_Required action:_
Write out the entries below exactly, from the first line to the one with "[HISS] GdCuO3 (100)", both ends included.

START Data excerpts

Simulation summary

[HISS] Ba2LaRuS5O (I4mm) (remark: not the ground state): net spin moment = 0.30 μ_B/atom
[TASK] WCrB (100) surface (Immm), 9.1-Å-thick slab: DOS near EF (about ±0.2 eV) = 0.579 states/eV per atom
[HISS] GdCuO3 (100) surface (Pnma), 9.4-Å-thick slab: net spin moment = 1.40 μ_B/atom
[TASK] AgHgSI (010) surface (P212121), 11.3-Å-thick slab: electron affinity (EA) = 3.34 eV
[HSE06+D3(BJ)] WVS3Se (P3m1), P substituting for S (site 1 of 6), 1 in 18: DOS near EF (about ±0.4 eV) = 0.118 states/eV per atom, spin polarisation near the Fermi level = -0.30 %, total spin moment per cell = 6.083 Bohr magnetons, max. atomic spin moment ms = 1.060 Bohr magnetons
[DFT-PBEsol] BaGa4 (I4/mmm), substitutional calcium on the barium site, 1/5 substitution: energy of substitution = 0.54 eV
[DFT-PBEsol] tetragonal lead titanate: Voigt–Reuss–Hill shear modulus = 47.06 GPa, aggregate Young's modulus Y (VRH) = 118.4 GPa, elastic constant C11 = 250.3 GPa, elastic constant C12 = 104.7 GPa, elastic constant C13 = 75.28 GPa, elastic constant C33 = 51.85 GPa [lab value: Young's modulus = 81 GPa (298 K), C11 = 235 GPa (perovskite, 300 K, Brillouin scattering), C12 = 90 GPa (tetragonal), C13 = 70 GPa (tetragonal), C33 = 105 GPa (single crystal, Brillouin scattering)]
[vdW-DF3-opt1] VCr5 (010) surface (Cmmm), 12.0-Å-thick slab (remark: doubtful: it includes the strain energy of another functional's geometry): surface energy per unit area = 3.61 J/m2
[DFT (r2SCAN)] stannite-type CZTSe, substitutional antimony on the selenium site, 1/16 substitution (remark: doubtful): energy of substitution = 1.41 eV
[PBEsol+DMFT] MnFe3Co (Cm): theoretical energy band gap = 0.00 eV
[vdW-DF3-opt2] Y4PtIn3 (P4/mmm): theoretical energy band gap = 0.00 eV
[DFT (r2SCAN)] HfTa2Nb2C5 (R-3m), substitutional zirconium on the tantalum site, 1/8 substitution: length of lattice vector a = 3.194 Å, c-axis lattice parameter = 39.05 Å, mean distance between the dopant and its 6 nearest neighbours = 2.289 Å, ΔV_atom/V_atom = 0.739 %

DFT results

MgZn3O4 (space group No. 38), (0 1 0) face, thickness t = 11.9 Å | WC (remark: doubtful: the gap is so narrow that the bands may be crossed or inverted) | calculated smallest direct gap 0.091 eV; vs expt.: MgZn3O4 (alloy, P63mc): band gap 3.83 eV (film, optical absorption)
InGaO3 (space group R-3), (0001) surface, 9.5 Å film | PBEsol | calculated smallest direct gap 1.719 eV; vs expt.: bulk InGaO3 (β-Ga2O3 type, C2/m): band gap 3.3 eV (approximate)
GeSc2Se2Te2 (space group No. 44), (0 1 0) face, thickness t = 5.7 Å | PBE | calculated smallest direct gap 1.018 eV
indium monosulfide (space group No. 187) | r2SCAN+D3(BJ) | calculated smallest direct gap 1.184 eV; vs expt.: InS (β, orthorhombic): smallest direct gap 2.58 eV
ScAlN2 (space group No. 156), (11-20) face, thickness t = 10.0 Å | HSE06 | calculated smallest direct gap 3.200 eV
CdZnTe2 (space group No. 160), (11-20) face, thickness t = 8.8 Å | PBE0@PBE | calculated smallest direct gap 3.097 eV
beta-GaSe (space group P63/mmc), sheet, 1 layer | PBE+D3(BJ) | calculated smallest direct gap 2.164 eV; vs expt.: bulk GaSe (P63/mmc): smallest direct gap 1.97 eV (powder, diffuse reflectance)
Mg2Zn3S5 (space group No. 160) | HSEsol | calculated smallest direct gap 3.477 eV
r-BN (space group R3m), sheet, 2 layers | TPSS | calculated smallest direct gap 4.662 eV; vs expt.: BN (hexagonal (layered), P63/mmc): smallest direct gap 6.42 eV (film, 300 K, photocurrent excitation spectroscopy)
Si2GeN4 (space group P21/m), (010) surface, 5.9 Å film | LDA | calculated smallest direct gap 1.628 eV
CuPt-ordered In2PAs (space group R3m), (11-20) surface, 6.3 Å film | PBE | calculated smallest direct gap 0.836 eV
monoclinic zirconia (space group No. 14), (0 1 0) face, thickness t = 10.5 Å | PBE0@PBE | calculated smallest direct gap 4.239 eV; vs expt.: bulk ZrO2 (monoclinic, P21/c): smallest direct gap 5.3 eV (electron energy loss spectroscopy)
InGaP2 (space group No. 156) | HSE06@PBE | calculated smallest direct gap 1.403 eV; vs expt.: Ga0.5In0.5P (alloy, F-43m): band gap 1.9 eV (298 K, direct, random alloy (disordered Ga/In))
matlockite (PbFCl) (space group No. 129), (1 0 0) face, thickness t = 4.1 Å | HSE06 | calculated smallest direct gap 4.934 eV; vs expt.: bulk PbFCl (P4/nmm): optical gap 4.59 eV (single crystal, transmission edge)
alpha-tin selenide (space group No. 62), sheet, 4-layer | HSE06@PBE | calculated smallest direct gap 1.313 eV; vs expt.: bulk SnSe (orthorhombic, Pnma): smallest direct gap 1.2 eV (300 K)
GeSiN2O (space group No. 4), (1 0 0) face, thickness t = 14.4 Å | HSEsol | calculated smallest direct gap 4.601 eV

Compound	Space group	Case	Theory	Remark	Result
titanium niobium vanadium nitride Ti$_{2}$Nb$_{2}$VN$_{5}$	I4mm, no. 107	-	BLYP	-	density of states within about 0.2 eV of the Fermi energy 0.575 states/eV per atom
vanadium sulfide VS$_{2}$	-	2D slab	PBE	doubtful	density of states within about 0.2 eV of the Fermi energy 0.671 states/eV per atom; highest spin magnetic moment among all atomic sites 0.293 Bohr magnetons
fcc Nb	-	-	PBE	-	density of states within about 0.2 eV of the Fermi energy 1.521 states/eV per atom; average v$_{F}$ 4.930 10⁵ m/s
Au-In-Sn compound AuInSn	Cm, no. 8	-	LDA	-	density of states within about 0.2 eV of the Fermi energy 0.332 states/eV per atom
tungsten sulfide WS$_{2}$	-	2D slab, uniaxially strained by +6% along a shortest lattice vector	rSCAN	-	density of states within about 0.2 eV of the Fermi energy 0.330 states/eV per atom
vanadium hydride V$_{2}$H	C222, no. 21	(100) biaxial strain, ε = -1.6%	r2SCAN	-	density of states within about 0.2 eV of the Fermi energy 0.618 states/eV per atom; average v$_{F}$ 3.458 10⁵ m/s; strain energy E$_{s}$ 5.640 meV atom⁻¹; mean in-plane normal stress in the tension-positive convention -6.106 GPa
Ga$_{2}$NP	P3m1, no. 156	-	r2SCAN	-	density of states within about 0.2 eV of the Fermi energy 0.059 states/eV per atom; Voigt–Reuss–Hill shear modulus 63.54 GPa; Young's modulus (Voigt–Reuss–Hill average) 161.2 GPa; single-crystal elastic constant C11 193.9 GPa; single-crystal elastic constant C12 81.02 GPa; single-crystal elastic constant C13 57.60 GPa
TaNbCN	R3m, no. 160	-	PBE	-	density of states within about 0.2 eV of the Fermi energy 0.293 states/eV per atom; average v$_{F}$ 7.786 10⁵ m/s
molybdenum chromium carbide MoCrC$_{2}$	P6$_{3}$/mmc, no. 194	-	WC	doubtful: the average over energy may be far from the value at the Fermi level itself, and can even change the other way	density of states within about 0.2 eV of the Fermi energy 0.311 states/eV per atom
CuSb2GaTe5	P3m1	+3.6% biaxial strain in the (0001) plane, other dimensions held	PBE+D3(BJ)	-	density of states within about 0.2 eV of the Fermi energy 0.338 states/eV per atom; mean in-plane normal stress in the tension-positive convention 3.422 GPa
V2MoReS8	-	sheet	PBE	-	density of states within about 0.2 eV of the Fermi energy 0.383 states/eV per atom
GePb$_{3}$C$_{3}$Sn	Pm, no. 6	(100) biaxial strain, ε = +2%	PBEsol	-	density of states within about 0.2 eV of the Fermi energy 0.190 states/eV per atom; strain energy E$_{s}$ 7.654 meV atom⁻¹; mean in-plane normal stress in the tension-positive convention 2.966 GPa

{"compound": "diamond cubic Si", "space_group": "Fd-3m", "system": "Te on Si's site next to a vacancy of Si, charge +1, spin 1/2, about Cs symmetry, nucleus: Si with 4 Si at 2.35 to 2.36 Å, 3.83 Å from the atom with the most spin, mean of 2 alike", "method": "hybrid DFT (HSE06)", "remark": "the isotropic part lacks core polarization", "²⁹Si isotropic hyperfine coupling constant [MHz]": -26.8, "²⁹Si anisotropic hyperfine parameter b (with A∥ = a + 2b) [MHz]": -5.01}
{"compound": "4H-SiC", "space_group": "P63mc", "system": "interstitial O next to interstitial O, 4H polytype, charge +1, spin 1/2, about Cs symmetry, nucleus: Si with 4 C at 1.81 to 1.89 Å, 1.81 Å from the atom with the most spin, mean of 2 alike", "method": "DD-PBE0 on HSE06 geometries", "remark": "this charge is never the stable one; the isotropic part lacks core polarization", "²⁹Si isotropic hyperfine coupling constant [MHz]": 22.2, "²⁹Si anisotropic hyperfine parameter b (with A∥ = a + 2b) [MHz]": 0.93}
{"compound": "beta-Si3N4", "space_group": "P63/m", "system": "C on N's site next to C on N's site, charge -1, spin 1/2, on the N site with 3 Si at a mean 1.73 Å and the N site with 3 Si at a mean 1.73 Å, about C3h symmetry, nucleus: Si with 4 N at 1.73 Å, 3.88 Å from the atom with the most spin, mean of 3 alike", "method": "r2SCAN on HSE06 geometries", "remark": "this charge is never the stable one; the isotropic part lacks core polarization", "²⁹Si isotropic hyperfine coupling constant [MHz]": 0.97, "²⁹Si anisotropic hyperfine parameter b (with A∥ = a + 2b) [MHz]": 0.17}
{"compound": "alpha-quartz SiO2", "system": "B–Mg defect pair (B(Si)–Mg(Si)), charge 0, spin 1/2, about C1 symmetry, nucleus: Si with 4 O at 1.57 to 1.66 Å, 4.27 Å from the atom with the most spin", "method": "DD-PBE0 on HSE06 geometries", "remark": "the isotropic part lacks core polarization", "²⁹Si isotropic hyperfine coupling constant [MHz]": -0.40, "²⁹Si anisotropic hyperfine parameter b (with A∥ = a + 2b) [MHz]": -0.24}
DFT results

With r²SCAN, we obtain for GaPtCoTi [R3m] (remark: doubtful: the average over energy may be far from the value at the Fermi level itself, and can even change the other way) a mean density of states in a window of roughly ±0.4 eV centred on E<sub>F</sub> of 0.227 states/eV per atom. With r²SCAN+SOC, we obtain for VNb<sub>2</sub>Si<sub>2</sub> [P4/mbm] a mean density of states in a window of roughly ±0.4 eV centred on E<sub>F</sub> of 0.613 states/eV per atom. With HSE06, we obtain for the (001) surface of tolovkite (IrSbS) [P213] (12.1 Å film) an average nearest-neighbor distance ⟨d<sub>NN</sub>⟩ of 2.408 Å, a slab thickness between the outermost nuclei of 10.63 Å and a minimum distance between any two atoms of 2.243 Å. With HSE06, we obtain for the (100) surface of BaAg2GeS4 [I222] (10.0 Å film) (remark: doubtful: a label or description may not fit the structure that was computed) an electron affinity of 3.66 eV. With r²SCAN, we obtain for ZnRuZr<sub>2</sub> [P4/mmm] a lattice constant a of 3.274 Å, a length of lattice vector c of 6.666 Å, a density of 8.111 g/cc, an average nearest-neighbor distance ⟨d<sub>NN</sub>⟩ of 2.840 Å and a minimum distance between any two atoms of 2.827 Å. With LDA (VWN), we obtain for a neutral Ti-on-Ag antisite defect in Al<sub>3</sub>AgTi<sub>2</sub> [P3m1] (supercell of 24 atoms) a mean density of states in a window of roughly ±0.4 eV centred on E<sub>F</sub> of 0.815 states/eV per atom. Calculations on a sheet of TaSn2Se6 [C2/m] (1 layer) with rVV10 yield a formation enthalpy of -0.32 eV per atom. Calculations on a neutral C interstitial in WNi2 [P6/mmm] (36-atom cell) with HSE06 (remark: doubtful) yield a mean density of states in a window of roughly ±0.4 eV centred on E<sub>F</sub> of 0.436 states/eV per atom. With PBEsol, we obtain for Zn<sub>2</sub>Ti<sub>3</sub>O [P4<sub>1</sub>32] a computed band gap of 0.00 eV. Calculations on the PtIrTi(11-20) surface [P6<sub>3</sub>/mmc] (film 8.7 angstroms in thickness) with PBEsol yield an electron work function of 4.97 eV. Calculations on a film, in (100) orientation, of In<sub>3</sub>Au (thickness ≈ 10 Å, Sn substituted for the outermost In) with PBEsol yield an electron work function of 4.29 eV. With r²SCAN, we obtain for a Sr-on-Rb substitution in PdRb<sub>2</sub>H<sub>6</sub> [Fm-3m] (site fraction 1/8) (remark: doubtful) a net spin magnetisation per cell of 0.072 μ_B and a max. atomic spin moment m<sub>s</sub> of 0.004 μ_B. With HSE06, we obtain for the Sn<sub>2</sub>AgRh<sub>2</sub>(100) surface [P4/mbm] (film 11.3 angstroms in thickness) an electron work function of 4.38 eV. With HSE12, we obtain for NbLa<sub>2</sub>NaO<sub>6</sub> [R3] a computed largest gap near E<sub>F</sub> of 5.852 eV and a computed energy of the lowest unoccupied state relative to the highest occupied state of 5.852 eV. Calculations on the Au<sub>5</sub>Pt(010) surface [Cmmm] (film 11.9 angstroms in thickness) with r²SCAN+SOC (remark: doubtful: the k-mesh, or the interpolation on it, may be too coarse) yield an electron work function of 5.24 eV. With optB88-vdW, we obtain for a neutral vacancy on the Mg sublattice (11-fold site) in SnAu<sub>2</sub>Mg<sub>4</sub> [R-3m] (supercell of 28 atoms) a mean density of states in a window of roughly ±0.4 eV centred on E<sub>F</sub> of 0.346 states/eV per atom.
- Ir₂Co (space group Immm, No. 71): DFT-r2SCAN bulk modulus 300 GPa
- CuHo₂KSe₄ (space group Cmcm, No. 63): DFT-r2SCAN bulk modulus 50 GPa
- NbTlB₂O₆ (space group Pna2₁, No. 33): DFT-r2SCAN bulk modulus 38 GPa
- SnHf₄₈Mg₁₅N₁₆ (space group Fmm2, No. 42): DFT-r2SCAN bulk modulus 125 GPa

{"compound": "interface of In0.9375Al0.0625As0.875Sb0.125 with In0.4375Al0.1875Ga0.375As0.6875Sb0.3125 grown on GaSb(001)", "method": "HSE06 with spin–orbit coupling", "conduction band discontinuity ΔEc (positive if higher in the second layer) [eV]": 0.326, "valence band discontinuity ΔEv (positive if higher in the first layer) [eV]": -0.116, "computed energy gap of the first layer [eV]": 0.250, "computed energy gap of the second layer [eV]": 0.461}
{"compound": "Si(111) with a SnS2(0001) overlayer", "method": "r²SCAN+rVV10", "minimum interfacial distance [Å]": 2.15}
{"compound": "P6/mmm SrAg5(0001) on Cm AlGa3N4(010) [wurtzite (11-20)]", "method": "r²SCAN+rVV10", "minimum interfacial distance [Å]": 2.25, "dipole-induced potential shift at the interface [eV]": -0.561}
{"compound": "KNbO3(010) with a NbSi2(10-10) overlayer", "method": "r²SCAN+rVV10 with HSE06 band edges", "remark": "this method failed a lab check: a barrier's change between two metals on one substrate", "Schottky barrier Φn [eV]": -0.193, "Schottky barrier Φp [eV]": 3.48}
A surface Mo atom (bonded to 10 Mo, and to C of the adsorbate; level with the adsorbate-free surface's top heavy atom) beside intact adsorbed 1,2,4-triazole on clean (110) surface of molybdenum (surface concentration Γ = 0.89 nm⁻²) was studied in r2SCAN on r2SCAN+rVV10 geometries, where its Bader charge on Mo in the ground state equals 0.12 e and its Q_Bader of Mo (final state, incl. core-hole charge) equals -0.33 e.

Task: estimate the MACE-MPA-0 (machine-learned potential) result for a neutral silicon monovacancy (V_Si) (next to 3 Co, 4 Ir and 6 Si) in monoclinic IrCoSi2 (P21, No. 4) (32-atom cell, from the pure elements).
Answer: defect formation energy 1.23 eV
Computed values

compound & symmetry & system & method & remark & cell volume per atom [Å³/atom] & observed \\
\hline
trigonal SnSi2Ge3 & P3m1, trigonal & - & MS-B86bl & - & 23.8 & - \\
La3PdAl3Si2 & P-62m & - & r²SCAN & - & 22.3 & - \\
tetragonal LuGeS & P4/nmm, tetragonal & - & PET-MAD-S 1.6 (machine-learned potential) & - & 19.6 & - \\
tetragonal BaMnGe & P4/nmm, tetragonal & -2% biaxial strain parallel to (100) & GGA-PBEsol & doubtful: this method may have relaxed the cell to another structure than the given one & 26.3 & unstrained BaMnGe (P4/nmm): volume = 26.93 Å³/atom (diffraction) \\
orthorhombic Mg3SeO2 & Cmc21, orthorhombic & - & BLYP & - & 16.3 & - \\
tetragonal Sc2GaN3 & I4/mmm, tetragonal & - & HSE06 & - & 10.8 & - \\
Pb2SeTe & C2/m & - & r²SCAN & - & 32.1 & - \\
Sr2SnTe3Se & Ama2 & - & r²SCAN+rVV10 & - & 35.3 & - \\
tetragonal GeSiS4 & I-4, tetragonal & - & PET-OMat-S (machine-learned potential) & - & 24.4 & - \\
monoclinic Na2CaHfTe4 & P2/m, monoclinic & 4 GPa & r²SCAN & - & 27.6 & - \\
cubic Be4IrGa & F-43m, cubic & - & MS2 & - & 9.6 & - \\
orthorhombic Ag4CuNCl2 & Immm, orthorhombic & - & GGA-PBEsol & - & 18.9 & - \\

Compound; Space group; System; Theory; Conduction band minimum below the vacuum level [eV]
Ga2CS (11-20); R3m; film thickness 3.5 Å; PBE+D3(BJ); 3.92
HfZrO4 (100); P21; film thickness 10.1 Å; HSE06@PBE; 3.03
CdZnF4 (100); Cmmm; film thickness 13.9 Å; PBE0@PBE; 5.02
SnGe (0001); P-6m2; H-terminated 7.0 Å slab; DFT (PBE); 4.39
LaSiGeTaO8 (100); I-4m2; film thickness 3.5 Å; DFT (PBE); 4.69
wurtzite MgTe (10-10); -; film thickness 15.8 Å; DFT-LDA; 3.60
MgCdTe2 (11-20); R3m; film thickness 6.9 Å; DFT (PBEsol); 3.60
rock salt RbBr (001); Fm-3m; film thickness 13.6 Å; HSE06 hybrid DFT; 1.26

DFT results

Crystal; Functional; Remark; 0 K dissociation energy [eV]
SbF2⁻ formation by gas-phase elimination of atomic F from SbF3⁻; ωB97M-V//ωB97X-D3(BJ); not checked against measurements; 4.55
DFT results

isolated slab with 3 metal-atom layers built from bulk ferroelectric Pca21 ZrO₂ in the (111) orientation, polar axis c, with 4 × (O replaced by 2 F) on each face per 46 Å² cell by PBEsol on r2SCAN+rVV10 geometries (remark: not checked against measurements; it may have no barrier to the lower form; only metastable) => vacuum level at the polarization's positive face minus that at its negative face -0.47 eV
isolated slab with 12 metal-atom layers built from bulk ferroelectric Pca21 Hf₀.₅Zr₀.₅O₂ in the (101) orientation, polar axis c, Hf and Zr in alternate planes, with 3 H2O taken up on each face and 1 × (H⁺ taken off on the positive face and H⁺ added on the negative face) per 37 Å² cell by PBEsol on r2SCAN+rVV10 geometries (remark: not checked against measurements; some molecules are loosely bound and turn easily; sensitive to the arrangement of H) => vacuum level at the polarization's positive face minus that at its negative face -0.23 eV
a free-standing (111) film of 5 cation layers cut from polar orthorhombic (Pca21) HfO2, polar axis c, in-plane lattice relaxed, with areas as cut, with 1 × (OH⁻ added on the positive face and H⁺ added on the negative face) per 45 Å² cell by r2SCAN on r2SCAN+rVV10 geometries (remark: not checked against measurements; sensitive to the arrangement of H) => vacuum level at the polarization's positive face minus that at its negative face 0.04 eV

Computed values

- Ge₂IrTi [Pmn2₁], in the unit cell of TiNiGe₂: AM05 DOS near E_F (about ±0.2 eV) 0.512 states/eV per atom
- ordered Sc₀.₇₅Al₀.₂₅N [C2/m], (001) biaxial strain, ε = -0.8%: PBEsol a-axis lattice constant 10.15 angstrom, cell length b 3.068 angstrom, lattice parameter c 5.397 angstrom, theoretical density 4.362 g/cm3, mean NN distance 2.145 angstrom, min. Sc–1NN distance 2.171 angstrom
- AuBiF₄ [Cmmm]: revTPSS (remark: doubtful) directionally averaged hole effective mass (harmonic mean) 2.579 m_0
- bcc Sb: LDA cell volume per atom 26.0 Å3/atom [expt.: Sb (R-3m): volume = 30.21 Å³/atom (299 K, diffraction)]
- AlF3 [Cmcm]: PBEsol (remark: doubtful: it includes the strain energy of another functional's geometry) formation energy per atom -3.52 eV per atom [expt.: AlF3 (R-3c): formation enthalpy = -1510.4 kJ/mol (single crystal, 298.15 K, fluorine combustion calorimetry)]
- WSSe, sheet, +1% uniaxial strain along a shortest lattice vector: vdW-DF-C09 directionally averaged hole effective mass (harmonic mean) 0.465 m_0, strain energy per atom 1.160 meV atom⁻¹, uniaxial stress (tension positive) 1.213 N/m
- wurtzite InSb [P63mc]: PET-OMAD-S (machine-learned potential) (remark: without LO-TO splitting) highest-frequency Γ mode without LO–TO splitting 174 cm-1 [expt.: InSb (F-43m): highest zone-centre phonon = 184.8 cm⁻¹]
- MoN₂Ta [P6̄m2]: PET-MAD-S 1.6 (machine-learned potential) C44 141.7 GPa
- LuTa3O9 [P21/m]: r2SCAN a-axis lattice constant 5.205 angstrom, cell length b 7.421 angstrom, lattice parameter c 8.229 angstrom, theoretical density 9.013 g/cm3, mean NN distance 1.958 angstrom, angle β between the conventional lattice vectors a and c 92.53 deg
- C₆GeSi₅ [P3m1]: GFN1-xTB (tight binding) cell volume per atom 11.4 Å3/atom
- AlAs₆Ga₂In₃ [C222]: r2SCAN cell volume per atom 25.5 Å3/atom
- BiLa₂ [I4/mmm]: LDA DOS near E_F (about ±0.2 eV) 1.368 states/eV per atom
- AgIn₂NaS₄ [C2/m], pressure: 1 GPa: HSE06@PBE calculated minimum direct energy gap 2.070 eV
- CeYCo4Si4 [C2/m], +2% biaxial strain in the (001) plane: LDA a-axis lattice constant 10.57 angstrom, cell length b 3.914 angstrom, lattice parameter c 7.563 angstrom, theoretical density 6.605 g/cm3, mean NN distance 2.383 angstrom, min. Si–1NN distance 2.224 angstrom
- ordered Si₀.₅Ge₀.₅ [P3m1]: PBEsol calculated VBM–CBM gap 0.38 eV [expt.: Si0.5Ge0.5 (alloy, amorphous): optical gap = 1.43 eV (film, hydrogenated a-Si,Ge:H, about 50 at.% Ge, magnetron sputtered, Tauc plot)]
- Ag [I4/mmm]: GFN1-xTB (tight binding) (remark: doubtful: the cell is unstable against strain in DFT) C11 99.36 GPa, C12 116.0 GPa, C13 104.5 GPa, C33 141.9 GPa, C44 32.00 GPa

{"formula": "CaSn(PO4)2", "sg": "C2/m", "case": "(001) surface", "xc": "r2SCAN", "specific surface energy [J m⁻²]": 0.9}
{"formula": "N3H12Zn5In2F15", "sg": "C2, #5", "xc": "HSE06", "calculated band gap [eV]": 4.3}
{"formula": "Be3BPON4", "sg": "P21, #4", "xc": "r2SCAN+rVV10", "G [GPa]": 216, "Young's modulus (Y) [GPa]": 507}
{"formula": "ScLa3O6", "sg": "R-3, #148", "xc": "G0W0@r2SCAN", "calculated electronic energy gap Eg in the G0W0 approximation [eV]": 6.51}
{"formula": "Sn16Cd7PtMg8P32", "sg": "P-4, #81", "case": "(110) facet", "xc": "r2SCAN", "specific surface energy [J m⁻²]": 0.7}
{"formula": "Ga3ZnAs3Te", "sg": "R3m, #160", "xc": "r2SCAN+rVV10", "E_compound − E_competing phases [meV per atom]": 58}
{"formula": "1T-TiSeS", "sg": "P3m1, #156", "xc": "r2SCAN+rVV10", "D_calc [g cm⁻³]": 4.25, "E_compound − E_competing phases [meV per atom]": -3, "cohesive energy (E_coh) [eV per atom]": 4.98, "density of states at the Fermi level [per eV per atom]": 0.11}
{"formula": "Li2WO4·H2O", "sg": "P21", "xc": "HSE06", "calculated smallest direct band-gap energy Eg,dir [eV]": 6.87, "calculated electronic band gap Eg with SOC included [eV]": 6.83}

Calculated properties

At the r²SCAN level, DyLuS3 in Pnma shows a formation energy per atom of -2.3 eV atom⁻¹.

According to GGA-PBE, the silicon dimer capped by H₃CO (left) and H (right) has a steric and strain contribution to the energy of 0.10 eV per dimer and an ionization energy EI of 4.00 eV.

At the DD-RSH-CAM with spin-orbit coupling level, CsICl₂ in R3̄m shows a calculated difference between the lowest direct and fundamental band gaps (E_dir − Eg) in DD-RSH-CAM of 0.25 eV.

According to PBE, hBN:C [C_B at (0,0), (1,0), (1,1) + C_N at (0,0), (1,0), (2,1), strain (0%, +1.4%)] has a ZPL position of 1.998 eV, a S (Huang-Rhys factor) of 2.06, a change in permanent dipole moment Δμ of 13.3 D and an excitation energy of the triplet state of 1.61 eV.

According to GGA-PBEsol, SmRuGe (samarium ruthenium germanide) in P4/nmm has a mass per unit volume of 8.96 g/cm³ and a density of states at the Fermi energy of 0.85 per eV per atom.

According to r²SCAN, CsLi₄Pb₂Cl₁₃ (cesium lithium lead chloride) in P1̄ has a formation energy per atom of -1.5 eV atom⁻¹.

According to learned potential, on a structure that it relaxed and DFT didn't, the (011) face of RuP (ruthenium phosphide) in Pnma has a ΔE_ads of H* (MLFF energy, MLFF-optimised geometry) of -0.33 eV, an energy of adsorption of CH₃ from a machine-learning force field (MLFF) at the MLFF-relaxed geometry of -0.06 eV and a ΔE_ads(H) − ΔE_ads(CH₃) (MLIP energies, MLIP-relaxed geometry) of -0.27 eV.

At the r²SCAN level, KAuAlP (potassium gold aluminum phosphide) in P3m1 shows a calculated Eg^dir of 1.39 eV.

At the r²SCAN level, intermetallic MgCuZn in Imma shows a mass per unit volume of 5.72 g/cm³, an energy above the convex hull of competing phases of -19 meV per atom, an atomization energy per atom of 2.57 eV atom⁻¹ and a density of states at the Fermi energy of 0.23 per eV per atom.

According to r²SCAN, the (001) face of intermetallic Sr₂Pd₆Tl in C2/m has a workfunction of 3.3 eV.

According to PET-MAD, anharmonic (SCPH), at 300 K, on a structure that the potential relaxed and DFT didn't, Th₁₆As₂O₂₉ in I4̄2m (temperature: 300) has a MLIP-based SCPH volume V at T = 300 K of 16.27 Å³ per atom.

At the r²SCAN level, Cs₂WO₄ (cesium tungsten oxide) in Pnma shows a formation energy per atom of -2.4 eV atom⁻¹.

At the r²SCAN level, La₃Ta₂N₆ (lanthanum tantalum nitride) in C2/m shows a formation energy per atom of -1.2 eV atom⁻¹.

According to GGA-PBE, the (101̄0) face of BaIr₃B₂ (barium iridium boride) in P6/mmm has a surface energy of 1.4 J m-2.

According to r2SCAN+rVV10, TlYTe₂ (thallium yttrium telluride) in P3̄m1 has a net spin moment of 0.0 μB per atom.

According to r²SCAN, the (210) surface of NiAsSe in P213 (no spin) has a surface energy of 0.7 J m-2.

END Data excerpts

_Solved problem:_
Simulation summary

[HISS] Ba2LaRuS5O (I4mm) (remark: not the ground state): net spin moment = 0.30 μ_B/atom
[TASK] WCrB (100) surface (Immm), 9.1-Å-thick slab: DOS near EF (about ±0.2 eV) = 0.579 states/eV per atom
[HISS] GdCuO3 (100) surface (Pnma), 9.4-Å-thick slab: net spin moment = 1.40 μ_B/atom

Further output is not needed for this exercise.